インターナショナルセッション(口頭発表)

セッション記号 A (大気水圏科学) » A-GE 地質環境・土壌環境

[A-GE05] Subsurface Mass Transport and Environmental Assessment

2016年5月23日(月) 09:00 〜 10:25 302 (3F)

コンビーナ:*濱本 昌一郎(東京大学大学院農学生命科学研究科)、森 也寸志(岡山大学大学院環境生命科学研究科)、斎藤 広隆(東京農工大学大学院農学研究院)、川本 健(埼玉大学大学院理工学研究科)、張 銘(産業技術総合研究所地圏資源環境研究部門)、座長:川本 健(埼玉大学大学院理工学研究科)

09:15 〜 09:30

[AGE05-02] Distribution of radioactive Cs in Iitate soil, Fukushima: Multivariate analysis and numerical modeling approaches

*Quoc Thuyet Dang1Takahiro Tatsuno1Hiromi Imoto1Shoichiro Hamamoto1Taku Nishimura1 (1.The University of Tokyo)

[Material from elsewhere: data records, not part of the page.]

Relaxed structures from a DFT study of F on Te's site in GeTe (R3m)

They can include metastable forms and reference structures, such as a clean host or a free molecule. Learned potentials proposed many of the starting structures, and made any amorphous part.

A periodic cell (FGe25Te24, net moment 1 μB), relaxed in DD-RSH-CAM:
50
Lattice="0 0 -10.8076 10.4285 6.0209 -3.6025 0 -12.0418 -3.6025" pbc="T T T"
Te 8.289 -7.223 -16.496
Ge 8.441 -4.931 -14.357
F 9.685 -5.739 -13.319
Te 4.157 -2.367 -12.973
Te 0.002 -9.595 -12.91
Te 2.105 -5.993 -12.916
Te 6.236 -6.03 -12.919
Te 8.365 -2.389 -12.914
Te 6.26 1.23 -12.913
Te 4.098 -9.668 -12.827
Ge 0.005 -7.318 -10.857
Ge 4.168 -7.2 -10.863
Ge 8.328 -7.227 -10.866
Ge 4.156 0.016 -10.893
Ge 8.304 -0.03 -10.87
Ge 6.281 3.603 -10.892
Ge 2.083 -3.607 -10.841
Ge 6.271 -3.648 -10.824
Ge 10.4 -3.568 -10.819
Te 8.369 2.417 -9.361
Te 2.114 -8.43 -9.348
Te 6.311 -8.391 -9.336
Te 4.175 -4.793 -9.313
Te 8.334 -4.801 -9.285
Te 0.014 -4.747 -9.28
Te 2.091 -1.152 -9.343
Te 6.258 -1.187 -9.335
Ge 0.006 -2.573 -7.372
Ge 2.193 1.223 -7.381
Ge 2.103 -6.062 -7.268
Ge 6.242 -6.03 -7.265
Ge 4.176 -2.41 -7.25
Ge 6.291 1.177 -7.254
Ge 10.404 -6.029 -7.212
Ge 8.302 -2.402 -7.241
Te 2.109 -10.81 -5.676
Te 0.002 -7.245 -5.749
Te 4.185 -7.223 -5.7
Te 2.094 -3.62 -5.748
Te 6.235 -3.577 -5.739
Te 4.211 0.04 -5.749
Te 8.364 0.029 -5.705
Ge 4.162 -4.855 -3.663
Ge 6.269 -1.201 -3.682
Ge 8.317 2.442 -3.667
Ge 2.081 -8.452 -3.641
Ge 0.003 -4.772 -3.613
Ge 2.1 -1.224 -3.63
Ge 4.155 2.389 -3.622
Te 0.001 -2.383 -2.085

A periodic cell (FGe25Te24, charge -1), relaxed in DD-RSH-CAM:
50
Lattice="0 0 -10.8076 10.4285 6.0209 -3.6025 0 -12.0418 -3.6025" pbc="T T T"
Te 8.387 -7.195 -16.52
Ge 6.203 -8.458 -14.443
Ge 9.3 -4.726 -14.352
Ge 10.42 -1.137 -14.43
Te 0.023 -9.596 -13.032
Te 2.137 -6.008 -12.97
Te 4.193 -2.403 -12.954
Te 8.397 -2.411 -13.016
Te 6.312 -6.037 -12.874
Te 6.291 1.207 -12.932
Ge 4.399 -7.081 -11.073
Ge 1.596 -10.642 -10.855
Ge 4.128 0.04 -10.907
Ge 8.33 -0.035 -10.891
Ge 6.282 -3.684 -10.811
Ge 2.088 -3.556 -10.846
Ge 10.387 3.675 -10.61
Te 2.115 -8.393 -9.32
Te 0.045 -4.804 -9.327
Te 4.198 -4.811 -9.333
Te 8.363 -4.849 -9.313
Te 2.113 -1.163 -9.339
Te 6.263 -1.209 -9.349
Te 8.31 2.321 -9.298
Te 4.178 2.408 -9.325
F 10.343 4.965 -9.348
Ge 0.155 -9.466 -7.529
Ge 6.423 -5.952 -7.376
Ge 8.233 -2.355 -7.303
Ge 10.412 1.194 -7.289
Ge 2.071 -6.018 -7.242
Ge 4.197 -2.421 -7.222
Ge 6.187 1.144 -7.218
Ge 8.303 4.768 -7.215
Te 0.029 -7.258 -5.753
Te 4.215 -7.229 -5.704
Te 2.15 -3.656 -5.671
Te 6.288 -3.6 -5.75
Te 4.093 0.018 -5.705
Te 8.351 -0.009 -5.721
Te 6.282 3.603 -5.724
Ge 2.276 -8.336 -3.796
Ge 6.169 -1.132 -3.793
Ge 4.192 -4.85 -3.637
Ge 2.143 -1.266 -3.594
Ge 4.161 2.377 -3.635
Ge 8.381 2.491 -3.647
Te 0.011 -2.45 -2.082
Te 2.11 1.213 -2.127
Ge 0.007 -0.059 -0.068

A periodic cell (FGe25Te24, net moment 1 μB), relaxed in HSE06:
50
Lattice="0 0 -10.8076 10.4285 6.0209 -3.6025 0 -12.0418 -3.6025" pbc="T T T"
Ge 6.314 -8.378 -14.476
Ge 8.268 -4.742 -14.504
Ge 10.419 -1.19 -14.451
Ge 10.412 5.989 -14.385
Te 0.007 -9.655 -12.966
Te 2.081 -6.029 -12.962
Te 6.27 -5.992 -12.979
Te 4.115 -2.393 -12.983
Te 8.322 -2.385 -12.98
Te 4.094 -9.669 -12.864
Te 6.232 1.208 -12.92
Te 8.312 4.776 -12.897
Ge 2.218 -10.723 -11.008
Ge 8.313 0.021 -10.857
Ge 4.17 -7.177 -10.842
Ge 8.334 -7.222 -10.841
Ge 2.076 -3.651 -10.826
Ge 6.28 -3.626 -10.793
Ge 10.394 -3.611 -10.814
Ge 4.144 -0.006 -10.827
Te 2.129 -8.408 -9.396
Te 6.303 -8.396 -9.36
Te 0 -4.852 -9.365
Te 6.266 -1.188 -9.351
Te 10.427 -1.249 -9.391
Te 4.176 -4.813 -9.324
Te 8.337 -4.818 -9.297
Te 2.111 -1.242 -9.317
Te 8.328 2.415 -9.338
Ge 2.098 -6.021 -7.253
Ge 6.297 1.208 -7.261
Ge 4.129 -9.643 -7.209
Ge 6.277 -6.055 -7.212
Ge 4.155 -2.39 -7.223
Ge 8.339 -2.423 -7.207
Ge 10.398 1.23 -7.207
Ge 0.017 -2.289 -7.147
F 0.099 -0.8 -6.096
Te 4.182 0.032 -5.804
Te 2.087 -10.827 -5.708
Te 4.164 -7.235 -5.714
Te 6.35 -3.654 -5.653
Te 2.124 -3.62 -5.744
Te 8.34 -0.002 -5.73
Te 10.411 3.594 -5.703
Ge 2.068 -8.446 -3.67
Ge 4.127 -4.851 -3.646
Ge 2.084 -1.25 -3.613
Ge 6.23 -1.166 -3.649
Ge 8.318 2.395 -3.636

A periodic cell (FGe25Te24, net moment 1 μB), relaxed in DD-RSH-CAM:
50
Lattice="0 0 -10.8076 10.4285 6.0209 -3.6025 0 -12.0418 -3.6025" pbc="T T T"
Ge 8.202 -4.727 -14.585
Ge 6.252 -8.408 -14.494
Te 0.044 -9.652 -12.951
Te 6.286 -6.001 -12.962
Te 4.155 -2.393 -12.957
Te 8.342 -2.403 -12.954
Te 2.097 -6.027 -12.94
Te 6.266 1.212 -12.904
Te 8.324 4.771 -12.894
Ge 2.145 -10.749 -10.984
Ge 0.003 -7.223 -10.854
Ge 4.161 -7.184 -10.861
Ge 8.302 0.013 -10.867
Ge 2.073 -3.652 -10.846
Ge 6.294 -3.631 -10.818
Ge 10.423 -3.602 -10.842
Ge 4.15 0.005 -10.845
Ge 10.377 3.759 -10.751
F 10.3 5.233 -9.71
Te 2.138 -8.415 -9.35
Te 0.022 -4.855 -9.344
Te 4.206 -4.818 -9.306
Te 8.367 -4.819 -9.289
Te 2.122 -1.22 -9.305
Te 6.292 -1.203 -9.315
Te 8.323 2.399 -9.317
Te 4.106 2.355 -9.22
Ge 6.275 -6.062 -7.266
Ge 2.092 -6.01 -7.28
Ge 4.096 -2.363 -7.254
Ge 6.279 1.185 -7.259
Ge 8.342 4.81 -7.26
Ge 4.146 -9.638 -7.225
Ge 8.342 -2.413 -7.236
Ge 10.401 1.237 -7.223
Te 0.028 -7.266 -5.768
Te 4.177 0.025 -5.75
Te 4.191 -7.231 -5.709
Te 2.115 -3.598 -5.71
Te 6.328 -3.636 -5.676
Te 8.371 -0.011 -5.71
Te 6.322 3.645 -5.737
Ge 2.095 -8.454 -3.684
Ge 4.124 -4.836 -3.663
Ge 6.231 -1.167 -3.669
Ge 8.326 2.398 -3.662
Ge 2.105 -1.248 -3.616
Ge 10.408 6.004 -3.61
Te 0.013 -2.425 -2.078
Te 2.124 1.212 -2.071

キーワード:radioactive cesium modeling, multivariate analysis, Fukushima

The transport of radioactive Cs in soil has been extensively studied. Many complex numerical models have been introduced to elucidate the migration mechanism of Cs in soil. The models usually required a lot of parameters which are not always available or hard to get, thus their applicability is still limited especially in a large field due to lack of input data. Moreover, the uncertainties and heterogeneity of soil physical and chemical properties may cause the simulation and prediction to be less accurate. We hypothesized that all parameters theoretically associated with the transport of Cs in soil were not always important for the prediction. Depending on specific field conditions, the prediction could be done solely based on fewer important parameters yet getting adequate prediction accuracy. This study aimed to elucidate the distribution and migration of Cs in surface soil, and to support future development of mechanism model for effectively predicting Cs transport in Iitate soil. Cs concentrations in top 30-cm surface soil were monitored in 2013-2015 at 12 plots in an abandoned forest located 40 kilometers northwest of the Fukushima Daiichi NPP. We used multivariate statistical analysis techniques to classify and compare the differences in distribution of Cs under field conditions. The analysis characterized the distribution states and pointed out the most important parameters that possibly influenced the migration of Cs in Iitate soil. A mechanism model was developed based on the physical and chemical processes associated with the above important parameters to simulate and predict Cs transport in surface soil. The results indicated soil organic carbon was highly associated with the distribution of Cs in soil. Soil erosion, and soil deposition tent to be the most important processes affect the transport of Cs in surface soil, while litter layers significantly affected the downward migration of Cs in soil profile.